Recently, the New York Times reported on immigration and drug traffic across the U.S.-Mexico border where it crosscuts the Tohono O’odham Nation in Arizona, a story HCN covered in-depth in 2007. The situation is horrific: strangers knock on doors to entice and scare tribal members into smuggling, while pervasive Border Patrol inconvenience and intimidate the O’odham people on a daily basis. The Times reports:
(S)ome residents are angry at the intrusion of hundreds of federal agents, including some who stay for a week at a time on bases in remote parts of the reservation. The surge in agents who cruise the roads has meant more checkpoints and tighter controls on a border that tribal members, 1,500 of whom live in Mexico, once freely crossed.
The once-placid reservation feels like a “militarized zone,” said Ned Norris Jr., the tribal chairman, who also says the tribe must cooperate to stem the cartels. “Drug smuggling is a problem we didn’t create, but now we’re having to deal with the consequences.”
What neither article asks clearly, however, is whether the militarized reality on the reservation is an environmental justice issue. Should the O’odham, the EPA, and environmental non-profits demand the Department of Homeland Security alter its treatment of the O’odham and their environment?
A just society is one in which “the environmental benefits and burdens are distributed fairly,” and the typical environmental justice narrative involves the disproportional (thus racist) siting of industries and their wastes in minority communities (such as the plight of Mountain View, New Mexico, detailed in the latest HCN). That’s occurring on the reservation to a degree. But if we’ve learned anything from the environmental justice movement, it’s that “the environment” is always also social, and psychological. Take care of people in general, and a healthy environment necessarily follows, and vice versa.
Consider how, in the ’90s, the Tohono O’odham were without a key local — and I would argue, environmental — benefit: adequate border security. Something like the “virtual wall” of camera towers now in the planning stages for the reservation should have been installed at the same time as the U.S. tamped down on stretches of the border in California and Texas. Instead, the U.S. essentially funneled immigrants and traffickers across the rugged, 75-mile border of the reservation.

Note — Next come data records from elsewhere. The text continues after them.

Relaxed surfaces of LiMgNa3S3O12 (Ia-3)

Miller indices refer to the conventional cell with roughly a = 12.0 Å. A slab's termination, or an adsorbate's site, needn't be the most stable one. Unless it was free, the lattice is the bulk crystal's, which may come from another functional.

A (310) slab (12 Li, 12 Mg, 36 Na, 144 O and 36 S atoms), relaxed in r2SCAN with the first 102 atoms held:
240
Lattice="11.9951 0 0 -5.9975 18.9659 0 0 0 28.1273" pbc="T T F"
O -0.563 9.562 11.61
O 3.475 12.511 11.641
O -0.563 3.21 11.698
S 2.999 2.403 11.8
O 1.05 5.066 11.787
S 5.998 7.016 11.864
Na 0 7.239 11.939
O -4.045 14.406 11.94
Na 8.996 2.329 12.023
O 7.047 5.97 12.088
O 0.734 0.222 12.167
O 3.542 9.681 12.25
O -1.953 15.475 12.297
O 4.045 1.594 12.444
S -4.397 18.018 12.371
Na -1.366 18.018 12.371
S 1.601 18.018 12.371
Na 4.631 18.018 12.371
O 9.539 7.388 12.491
O -5.264 16.847 12.574
O 1.05 11.099 12.653
Na 2.999 14.741 12.718
O 1.953 2.663 12.801
Na 5.998 9.831 12.803
S 0 10.053 12.877
S -2.999 14.667 12.941
O 7.047 12.003 12.955
O 5.434 13.859 13.043
O 9.473 4.558 13.1
O 5.434 7.508 13.131
O 8.453 9.38 13.155
O 2.522 17.171 13.195
O 0.734 18.832 13.236
Li 0 1.897 13.319
Li 5.998 1.897 13.319
Mg -2.999 11.38 13.319
Mg 2.999 11.38 13.319
O 5.264 3.927 13.402
O 3.475 5.588 13.443
O -2.456 13.379 13.483
O 0.563 15.251 13.507
O -3.475 18.201 13.538
O 0.563 8.9 13.595
S 8.996 8.092 13.697
O -1.05 10.756 13.683
O 10.042 1.13 13.837
S 5.998 12.706 13.761
Na 0 12.928 13.835
Na 2.999 8.018 13.919
O 4.948 11.66 13.985
O -0.734 5.912 14.063
O -3.542 15.371 14.147
O 7.95 2.199 14.193
Na 1.366 4.741 14.267
S 4.397 4.741 14.267
Na 7.364 4.741 14.267
S 10.394 4.741 14.267
O 7.95 7.284 14.341
O 2.456 13.078 14.388
O -0.734 3.571 14.471
O -1.05 16.789 14.55
Na 2.999 1.465 14.615
O -1.953 8.353 14.697
Na 5.998 15.52 14.699
S 8.996 1.39 14.837
S 0 15.743 14.773
O 0.563 0.583 14.939
O 4.948 17.693 14.851
O 2.522 10.248 14.996
O 6.561 13.197 15.027
O 3.475 3.894 15.091
O 5.264 5.556 15.133
O 3.542 15.069 15.051
Li 0 7.586 15.215
Li 5.998 7.586 15.215
Mg -2.999 17.069 15.215
Mg 2.999 17.069 15.215
O 6.731 9.617 15.298
O -3.475 11.278 15.34
O 8.453 0.103 15.38
O 5.434 1.975 15.403
O 9.473 4.925 15.435
O -0.563 14.59 15.492
S 2.999 13.782 15.594
O 1.05 16.445 15.58
O 1.953 6.82 15.734
S 5.998 18.396 15.658
Na 0 18.618 15.732
Na -2.999 13.708 15.816
O -4.948 17.35 15.881
O 9.539 2.095 16.043
O 0.734 11.602 15.96
O 4.045 7.889 16.09
Na -1.366 10.431 16.164
S 1.601 10.431 16.164
Na 4.631 10.431 16.164
S 7.598 10.431 16.164
O 4.045 12.974 16.238
O -2.456 18.768 16.284
O 7.047 3.513 16.446
O 0.734 9.261 16.368
Na 8.996 7.154 16.511
O 8.521 6.728 7.316
O 5.128 17.895 7.429
O 1.11 5.833 7.485
O 2.6 7.751 7.748
Li 6.403 3.892 7.89
O 7.853 2.942 8.225
Na -1.213 5.942 8.245
Na 2.952 9.932 8.277
O 5.169 2.214 8.379
S 1.723 6.764 8.423
S 7.663 6.84 8.48
O 6.845 8.089 8.479
O 3.169 14.876 8.498
O 10.034 3.876 8.58
O 6.676 5.699 8.552
O 6.83 0.391 8.749
Na 4.693 6.957 8.737
Li 4.992 14.872 8.728
S 5.712 17.833 8.739
O -5.041 18.711 8.81
Na 2.589 3.669 8.936
O 2.218 16.991 9.099
S 8.926 3.173 9.177
O 0.669 7.465 9.209
O 6.073 16.457 9.153
S 5.69 1.172 9.293
O 2.645 5.963 9.349
O 3.507 11.901 9.303
Na 0.014 17.123 9.255
O -2.535 12.94 9.385
O 4.595 0.111 9.456
O -0.833 11.198 9.495
Mg 2.752 18.881 9.511
S 2.576 15.623 9.607
Mg 2.647 0.015 9.718
O 9.402 1.83 9.684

This egregious oversight resulted in the dumping of physical and psychological waste on tribal land and its members. In 2009, 400-450 undocumented immigrants entered the reservation a day (10 percent of them with criminal histories), leaving incredible amounts of trash — and anxiety — strewn across the O’odham’s landscape.
Now that the mess is made, however, the Border Patrol should do its job while also minimizing its visibility and impact on the reservation. Yet it’s clear that the Border Patrol is an undue burden on the community, further scarring the reservation “as ever more wildcat roads are cut through the southern part” to track down people sneaking North on foot. Border Patrol’s impact on the O’odham psyche, meanwhile, is unquantifiable. A more responsible security operation might concentrate on the borderline itself, instead of crisscrossing the bulk of the reservation. And more importantly, the feds should hurry up and tackle the sources and sinks of trafficking and immigration.
To be fair, one reason the O’odham’s land is such a drug conduit is that the tribe — some of which lives across the border — doesn’t want an impenetrable wall built through their land and heritage. Currently, only a semi-porous wall of poles and “Normandy-style barriers” exists, which stops cars and trucks from making a break for it, while, in theory, allowing the O’odham to visit family, gather plants and animals, and so forth.
But that a solid barrier hasn’t been built along this 75-mile stretch is perhaps the only heartening side to this story, because it means the Tohono O’odham do hold some sway in the border conversation. That’s the first tenet of environmental justice: “the opportunity for ‘all people regardless of race, ethnicity, income, national origin or educational level’ to have ‘meaningful involvement’ in environmental decision-making.”
Do they have enough say? The Times‘s frightening report suggests they don’t. More people should be listening to the O’odham. The White House and others should make the Border Patrol take environmental justice seriously.